The Punk Rock Lifer Reps For The Ultimate Prog-Rock Band

By Ted Leo, Spin.com, June 5, 2012


In advance of the June 12 release of Rush's new Clockwork Angels, punk-rock stalwart Ted Leo shares his tale of a life touched by the prog-rock cult heroes.

"Plus c'est la change, Plus c'est la meme chose": A life with Rush in six scenes...

Scene One: Summer 1981
One year, my dad bought a van. Apocryphally, there's a section of my family that comes from somewhere up around Machias, Maine - possibly descended from the Pirate John Kelley. If you knew the Irish side of my family, this would not shock you in the slightest. (Neither that it could be true, nor that it might be an apocryphal story they've woven around themselves over the centuries).
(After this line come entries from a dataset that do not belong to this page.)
Relaxed point defects in Ba2IrNbO6 (Fm-3m)

Each is one defect in a periodic cell, named by the atoms that it adds and removes. Nearby atoms may have rearranged, and its site needn't be the most stable one. Unless it was free, the lattice is the bulk crystal's, which may come from another functional.

K in place of one Ba atom (Ba25Ir13KNb13O78, charge -1), relaxed in r2SCAN:
130
Lattice="12.1699 -4.0566 0 0 -12.1699 -4.0566 -4.0566 0 -12.1699" pbc="T T T"
Ir -4.055 -12.166 -16.223
Ba 6.111 -14.198 -14.198
O 0.011 -12.184 -14.219
O 4.056 -12.169 -14.175
O 8.097 -12.154 -14.217
K -2.028 -10.14 -14.198
Ba 2 -10.141 -14.199
Ba 6.088 -10.146 -14.209
O 0.015 -8.098 -14.18
O 4.055 -14.174 -12.171
O 8.097 -14.219 -12.154
O -2.051 -12.187 -12.153
Ir -0.005 -12.167 -12.173
O 2.05 -12.169 -12.172
Nb 4.055 -12.17 -12.174
O 6.06 -12.17 -12.171
Ir 8.115 -12.173 -12.172
O 4.055 -10.166 -12.172
O 0.013 -10.122 -12.156
O 8.113 -10.118 -12.17
O -2.009 -8.097 -12.155
Nb -0.025 -8.138 -12.196
O 2.002 -8.115 -12.172
Ir 4.056 -8.114 -12.172
O 6.111 -8.113 -12.17
Nb 8.116 -8.113 -12.17
O -0.002 -6.113 -12.172
O 4.057 -6.061 -12.17
O 8.112 -6.109 -12.17
O -2.054 -4.057 -12.17
Ir -0.004 -4.056 -12.17
O 2.05 -4.055 -12.17
Nb 4.055 -4.055 -12.168
O 6.059 -4.057 -12.169
O -0.002 -2 -12.17
O 4.054 -12.17 -10.17
Ba -2.03 -10.142 -10.169
O -0.003 -8.114 -10.17
O 8.112 -8.113 -10.166
Ba 2.014 -6.098 -10.155
O 4.054 -4.058 -10.166
Ba 2.023 -2.023 -10.153
Ba 6.087 -14.209 -10.147
O 0 -12.17 -10.118
O 8.112 -12.171 -10.118
Ba 2.021 -10.131 -10.146
Ba 6.084 -10.142 -10.143
O 4.056 -8.114 -10.119
Ba -2.02 -6.089 -10.147
Ba 6.088 -6.08 -10.131
O -0.002 -4.055 -10.118
O 8.097 -4.072 -10.121
Ba -2.03 -2.001 -10.142
O 8.11 -14.174 -8.114
Nb -0.002 -12.166 -8.113
O 2.002 -12.169 -8.114
Ir 4.054 -12.168 -8.115
O 6.107 -12.169 -8.116
Nb 8.113 -12.173 -8.114
O 10.116 -12.172 -8.115
O -0.001 -10.165 -8.114
O 8.114 -10.17 -8.114
O 4.055 -10.117 -8.113
Ir -0.002 -8.115 -8.114
O 2.051 -8.113 -8.112
Nb 4.054 -8.114 -8.113
O 6.06 -8.116 -8.113
Ir 8.114 -8.116 -8.113
O -0.003 -6.062 -8.114
O 4.053 -6.11 -8.114
O 8.111 -6.06 -8.113
O -2.006 -4.055 -8.113
Nb -0.004 -4.056 -8.116
O 1.998 -4.057 -8.115
Ir 4.052 -4.057 -8.116
O 6.108 -4.055 -8.114
Nb 8.135 -4.033 -8.137
O -0.002 -2.052 -8.113
Ba 6.071 -14.185 -6.073
Ba 10.145 -14.187 -6.081
O -0.003 -12.169 -6.108
O 4.055 -12.168 -6.06
O 8.111 -12.17 -6.108
Ba 6.079 -10.152 -6.08
Ba 10.153 -10.154 -6.073
Ba 2.027 -10.142 -6.058
O 0 -8.113 -6.057
O 4.056 -8.111 -6.11
O 8.113 -8.116 -6.061
Ba 2.016 -6.089 -6.081
Ba 6.096 -6.072 -6.098
Ba 10.129 -6.08 -6.09
O -0.003 -4.055 -6.109
O 4.054 -4.057 -6.062
O 8.111 -4.056 -6.109
Ba 2.027 -2.027 -6.085
O 8.113 -14.222 -4.055
O 2.046 -12.185 -4.073
O 6.055 -12.169 -4.055
Ir 8.112 -12.169 -4.055
O 10.168 -12.169 -4.055
O 4.07 -10.16 -4.073
O -0.016 -10.121 -4.071
O 8.11 -10.117 -4.056
O 2.008 -8.097 -4.073
Ir 4.054 -8.114 -4.056
O 6.108 -8.111 -4.058
Nb 8.111 -8.114 -4.057
O 10.116 -8.114 -4.056
O -0.001 -6.11 -4.055
O 4.057 -6.06 -4.058
O 8.111 -6.109 -4.056
Ir 0 -4.055 -4.056
O 2.051 -4.057 -4.057
Nb 4.054 -4.058 -4.056
O 6.058 -4.057 -4.054
Ir 8.111 -4.055 -4.054
O 10.164 -4.054 -4.057
O 4.054 -2.052 -4.057
O -0.002 -2 -4.057
Nb 4.03 -12.144 -4.033
Nb 0.024 -8.137 -4.031
O 8.11 -8.112 -2.053
O 4.054 -4.058 -2.053
Ba 2.026 -6.112 -2.028
Ba 6.078 -6.089 -2.018
Ba 10.141 -6.085 -2.029
O 0.001 -4.056 -2.004
O 8.113 -4.055 -2
Ba 2.036 -2.024 -2.023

Regardless, I had a great aunt from Staten Island who, in her later but still very vibrant years, went to live and work, for a while, with some old friends and relations who had eventually migrated from Way Down East to Kennebunkport, and the van was our way of getting from urban New Jersey to this sleepy (relative to its current state of post-Bush presidency tourism boom), beautiful place.

The van was maroon and silver, with four gray-and-black captain's chairs and a gray bench in back. I was older than my siblings, and so commandeered the bench to spread out, in my tweenish need for space, with my books and my tapes and my Walkman. Very soon, that Walkman would start playing Run-DMC, the Crash Crew, Divine Sounds, etc. Then mostly the Misfits, Flipper, Bad Brains, Dead Kennedys, etc. But for now (and for some time before and after), I would sit there, amid the maroon and gray, and stare out at the six hours of alternating city and country, and that Walkman would play one thing and one thing only: Rush's Moving Pictures, and specifically, "Red Barchetta."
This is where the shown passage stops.